Bernie Goldbach in Ennis | Shot while listening to the Small Business Show
I'VE A "SAVED SEARCH" for Kindle in several online tracking systems because I believe that platform's use is growing faster than Twitter. It's certainly growing revenue faster than many social networks and points to job prospects for our third level students in the Limerick Institute of Technology.
I'm interested in Kindle because I teach an e-publishing module in LIT--possibly the only third level e-publishing module in Ireland assessed totally through the completion of Kindle, iBook and PDF documents. The module surveys the challenge of becoming a published author through traditional channels and lays out a process for publishing to both the Kindle platform and the Apple Book Store. Both can result in real money alongside mainstream acclamation.

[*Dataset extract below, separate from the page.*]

# Neural-network predictions for materials that may not exist (not simulated directly)

Calculations on Ba1 Ru1 Sn4 (1 1 2) (space group Cmcm) with ML-RPBE yield a work function of 3.57 eV.
Calculations on Ba migration by the vacancy mechanism in Ba2Mn3GaSbS5 (space group P42/nmc) (charge: 2, path: the easiest) with ML-HSE06 on a learned potential's paths yield a migration barrier of 1.21 eV.
Calculations on As1 Cd1 Na1 (1 0 0) (space group P4/nmm) with ML-r²SCAN yield an adsorption energy of O by r2SCAN of 0.81 eV.
Calculations on Cd3 In3 Sb6 Se3 Te13 (space group P-1) with ML-HSE yield an estimated band gap of 0.05 eV.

What's remarkable for me is considering that by teaching this module, we are actually helping students create their own jobs. The curriculum itself is part of a self-published success story along with a story about the evolution of local newspapers that deserves to be acclaimed in the mainstream press this year.
Equally remarkable is how today's authors do not have to subject themselves to ploughing a tourtous row through agents, editors and publishers. They can take pride and publish themselves with a proper ISBN number and potential a listing as a Google Scholar. Publishers certainly play a role in print media but paying people, using online book sales points provided by Amazon, Barnes & Noble, Apple, and Waterstones will provide a virtual store front for titles.

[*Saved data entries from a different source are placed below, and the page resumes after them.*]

Estimates, from a fitted model

Columns: ML-estimated heat of formation [eV/atom]; ML-estimated bulk modulus [GPa]
rhombohedral Ru7Ni2 (space group R-3m): 0.03 283
Y2S7Pb2: -1.24 53
Ru2Co4O9: -1.26 173
Fe2Ba: 0.20 44.8
AlI: -0.49 17.5
HgSnBr3: -0.74 14.9
Cd3I8K2: -0.99 12.7
Li2PdCl4: -1.53 21.0
orthorhombic CdKBr3 (space group Pnma): -1.48 20.8
YbCa2SrAsP2: -1.38 55
ZnSb2: -0.12 44.8
Sr3Si2O7: -3.40 91
SeCl2: -0.34 9.8
tetragonal CsPb2Cl4.95Br0.05 (space group I4/mcm): -1.52 15.8
TmZnNi2: -0.43 113
W3Fe: 0.07 308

Q: What does ML-HSE06 hybrid DFT give for MoIn26P27 (F-43m)?
A: The estimated band gap is 0.70 eV.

Mobile devices provide very affordable viewing platforms for printed products that we used to churn out every semester. During the past academic year, every student in the BSc for Creative Multimedia I taught owned a mobile device that could see course documentation downloaded over a free wifi node via a weblink or an email attachment. Many could receive a summary of my blog as a Kindle product.
I prepare written handouts in LIT for three reasons nowadays. First, some students claim they can learn only by looking at paper. Second, the newest handouts I make contain QR codes that link to course material stored in the cloud on Google Docs, Evernote or Dropbox. And third, there are some people holding jobs with a specification to print material for lecturers.

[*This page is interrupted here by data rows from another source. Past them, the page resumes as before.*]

Estimates, from a fitted model

# ML-estimated band gap E_g [eV]; ML-estimated volume per atom [Å³ per atom]; ML-estimated Debye θ [kelvin]; ML-estimated formation enthalpy [eV/atom]; ML-estimated shear modulus [GPa]
InAg1.35Li0.4Bi5.75Se11: 0.67 27.3 160 -0.37 16.4
CsSn0.4Ge0.6Br3: 2.1 37.0 140 -1.31 8.0
BaTiN2: 1.6 16.19 380 -1.48 49.1
Ge2O0.02S0.98Se: 1.4 21.8 230 -0.32 20.2
K2Hg3Si2S8: 2.9 25.1 180 -0.79 13.2
Cs3Sb1.9Bi0.1Cl9: 2.9 33.2 150 -1.59 7.4
La2.1Nd0.9NbO7: 3.8 14.64 410 -3.59 65
K2BaSiS4: 4.2 27.1 230 -1.66 13.3
CuSbPtO3: 1.3 13.84 250 -0.92 29.7
Si4Os: 0.58 14.64 500 -0.27 102
NiCuH4: 2.1 6.77 470 0.06 39.9
EuMgZrS4: 1.8 23.0 290 -1.98 29.7
K3V2AsSe11: 1.3 27.4 170 -0.71 8.9
monoclinic KHSe [P21/m, monoclinic]: 3.8 25.5 170 -0.82 6.7
RbY0.4Ho0.6ZnSe3: 2.4 28.2 200 -1.60 17.8
CuGa0.56Cr0.44O2: 2.9 11.09 460 -1.66 62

During the summer months, lecturers like me spend time revising material for higher education. My focus this summer will be on writing final exams first, then snapping together 10 major chapters of downloadable e-books in epub (Apple iBook) and mobi (Kingle) format for six different academic modules. If plans hold to course, I'll be using the iBook Creator in a new Mac Lab along with Kindlegen and the KDP Kindle Direct Publishing.
I have discovered ways to reduce book costs for students by looking at free e-book titles and reduced cost electronic editions among the 1.3m e-book titles currently listed in the Amazon Kindle Library. I'm trawling through this library to find companion titles that might be useful in the primary school curriculum of Ireland.
Adopting Kindle Publishing at third level will show others how lecture notes, essential reading material and sample papers could be served via the Amazon and Apple stores. This is a major achievement for me professionally, one I will explain in greater detail during the e-learning summer school (#elss) in the Dublin Institute of Technology on Wednesday, June 13, 2012.